Image from Flickr Creative Commons, http://www.flickr.com/people/sjoe/

The new institute will provide interdisciplinary research, education and training on global agriculture, water and other natural resources to help preserve the environment and ecosystems for future generations. Image from Flickr Creative Commons, http://www.flickr.com/people/sjoe/

George Mason University launched a new institute focusing on sustainable solutions for natural resources. The Global Environment and Natural Resources Institute (GENRI) will be housed in the College of Science and directed by Professors John J. Qu and Ray Motha.

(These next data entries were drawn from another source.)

Simulation summary

indium(III) antimonide-I(110) surface, 6.9 Å thick by GGA-PBEsol -> mean nearest-neighbor separation 2.824 angstrom, distance between the top and bottom atomic planes of the slab 5.165 angstrom, minimum atomic pair distance r_min 2.814 angstrom
MnRbSb(100) surface (space group P4/nmm), 9.2 Å thick by GGA-PBEsol (remark: not the ground state) -> mean nearest-neighbor separation 2.900 angstrom, distance between the top and bottom atomic planes of the slab 7.779 angstrom, minimum atomic pair distance r_min 2.577 angstrom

Calculated properties

crystal & symmetry & method & average volume per atom [A^3/atom] & measured \\
\hline
Ga2Mo5Ti & P-4m2 & r²SCAN & 15 & - \\
LiVO4C & P21/c & r2SCAN+U & 10 & - \\
Zn6CuRh5 & Immm & r²SCAN & 13 & - \\
strontium orthostannate & Pbam & r²SCAN & 15 & - \\
Hg3SiTe2F6 & C2/m & r2SCAN+rVV10 & 19 & - \\
V3C & Cmcm & r²SCAN & 11 & - \\
ThBaNa2Te4 & P2/m & r2SCAN+rVV10 & 36 & - \\
C14H22Cu3O16S2 & P-1 & r2SCAN+rVV10 & 10 & - \\
RbCoH4 & C2/m & r²SCAN & 12 & - \\
K2Cu3(SeO3)4 & P-1 & r2SCAN+U & 15 & - \\
BaAu2InGe & P4/nmm & r²SCAN & 24 & - \\
Sn3Rh4ScLa2 & P-4m2 & r²SCAN & 22 & - \\
Au2Pd6Mn & P-1 & r²SCAN & 16 & - \\
Na2AuO2 & I4/mmm & r²SCAN & 15 & - \\
InCsP2S7 & C2 & r2SCAN+rVV10 & 26 & - \\
Bi2DyO4Cl & P4/mmm & r²SCAN & 17 & volume = 16.52 Å³/atom (diffraction) \\
MnTmKTe3 & Cmcm & r2SCAN+rVV10 & 32 & - \\
Ti3TaGe2C2 & P3m1 & r²SCAN & 13 & - \\
FeNbSi & P21/m & r²SCAN & 14 & - \\
AlGa4Ni & I4/mcm & r²SCAN & 16 & - \\
La2ScPt7P3 & I-4m2 & r²SCAN & 18 & - \\
GaZnZr4N2 & P-6m2 & r²SCAN & 16 & - \\
Pd4Ba3Ge4 & Immm & r²SCAN & 24 & - \\
MoCsBr6 & C2/c & r2SCAN+U+rVV10 & 32 & - \\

| Formula | Symmetry | System | Method | Remark | Result | measured |
|---|---|---|---|---|---|---|
| Ti2Mo2CN3 | P3m1 | - | rSCAN | doubtful | density of electronic states g(E) within roughly 0.2 eV on either side of the Fermi level 0.396 states/eV per atom; spin polarization near EF -30.49 %; largest local magnetic moment (spin contribution) 0.562 Bohr magnetons | - |
| TiTa | Cmmm, No. 65 | -2.4% strain along the [100] axis, no transverse cell relaxation | EAM (force field) | - | strain energy 5.422 meV/atom; uniaxial stress (+ tensile, − compressive) -4.073 GPa | - |
| Lu2InGaO6 | P-6m2, No. 187 | - | DFT-r2SCAN | doubtful: it includes the strain energy of another functional's geometry | formation enthalpy -2.86 eV atom⁻¹ | - |
| GeSi2O6 | C222 | +0.8% uniaxial strain along [100] | DFT-PBE | - | first-shell Si bond distance (max.) 1.628 Å; average transverse strain -0.279 % | - |
| W5Mo2 | Fmmm | +2.25% biaxial strain in the (100) plane | DFT-PBE | - | first-shell W bond distance (max.) 2.787 Å; lattice strain perpendicular to the (100) planes -1.430 % | - |
| LaReSbBi | I4/mmm, No. 139 | - | WC | - | density of electronic states g(E) within roughly 0.2 eV on either side of the Fermi level 0.770 states/eV per atom | - |
| Tl2AuInCl6 | P-3m1 | - | DFT-HSE06 | - | computed band gap Eg 3.46 eV | - |
| MgZn3O4 | Cm | +1% uniaxial strain along [001] | DFT-PBE | - | first-shell Mg bond distance (max.) 1.998 Å; average transverse strain -0.348 % | - |
| CsKPtF6 | F-43m, No. 216 | - | PET-OMAD-S+D3(BJ) (machine-learned potential) | without LO-TO splitting | highest optical phonon frequency at Γ 573 cm-1 | - |
| phenacite-type Ge3N4 | - | biaxial ε∥ = +1%, (0001) plane | DFT-PBEsol | - | a 8.137 Å; c-axis length 3.071 Å; theoretical density 5.166 g/cm3; average nearest-neighbor distance 1.845 Å; distance from germanium to the closest atom in its first coordination shell 1.844 Å; first-shell Ge bond distance (max.) 1.862 Å | unstrained Ge3N4 (P63/m): a = 8.038, c = 3.074 Å (powder); unstrained Ge3N4 (rhombohedral, R-3): density = 5.25 g/cm³ (pycnometry) |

GENRI will provide interdisciplinary research, education and training on global agriculture, water and other natural resources to help preserve the environment and ecosystems for future generations. GENRI will collaborate with other Mason programs to develop place-specific sustainable solutions to globally interdependent problems.

“GENRI has the potential to become a vital global resource for research and education on water security, sustainable agriculture and biodiversity preservation,” says Vikas Chandhoke, dean of the College of Science. “Some of the most influential environmental researchers and policy experts in the world are part of our faculty, and they will contribute unparalleled expertise to this international, interdisciplinary collaboration.”

University Professor of Environmental Science and Policy Thomas Lovejoy will chair the institute’s Executive Advisory Board.

Motha believes that this center is especially important in today’s changing climate.

“Severe droughts and floods in the United States and other major crop areas have caused multibillion-dollar crop losses and famine, and deepened a global food crisis,” he says. “Agriculture and water security are global interconnected issues that include protecting and preserving our land, water and air for future generations. The security of universal natural resources is an aspiration for all, and its absence is an affront to human dignity.”

The institute hopes to conduct research that both embraces ecologically sound practices and biodiversity and also the vast experiences and local customs and practices of indigenous people in order to cope with climate extremes and their impacts on agriculture and water security, says Motha.

“A wealth of knowledge in these areas already exists in institutions of academic and research excellence around the world, and much research has been done on the issues of managing the increasingly scarce water resources, preserving fragile ecosystems, promoting better land management and improving agricultural productivity,” says Qu.

“At Mason, GENRI will be an integral partner of an international consortium that will offer academic studies and research opportunities in the interlinked thematic scientific areas of an ecosystems approach to agriculture production and marketing, and sustainable use of water resources.”

The key goals of the institute will be to

  • Broaden academic programs on international and institutional perspectives on agriculture and water security
  • Promote research on the application of science and technology to both agriculture and water security
  • Advance the fundamental importance of environment, ecosystems and biodiversity to sustainable agriculture and water security
  • Develop new synergistic approaches to water and agriculture security

“Today’s agriculture sector faces major challenges, and natural resources and ecosystems and water supply systems will be at even greater risk in the 21st century due to climate extremes,” says Motha. “We hope that GENRI will be a world leader in solving some of these global issues.”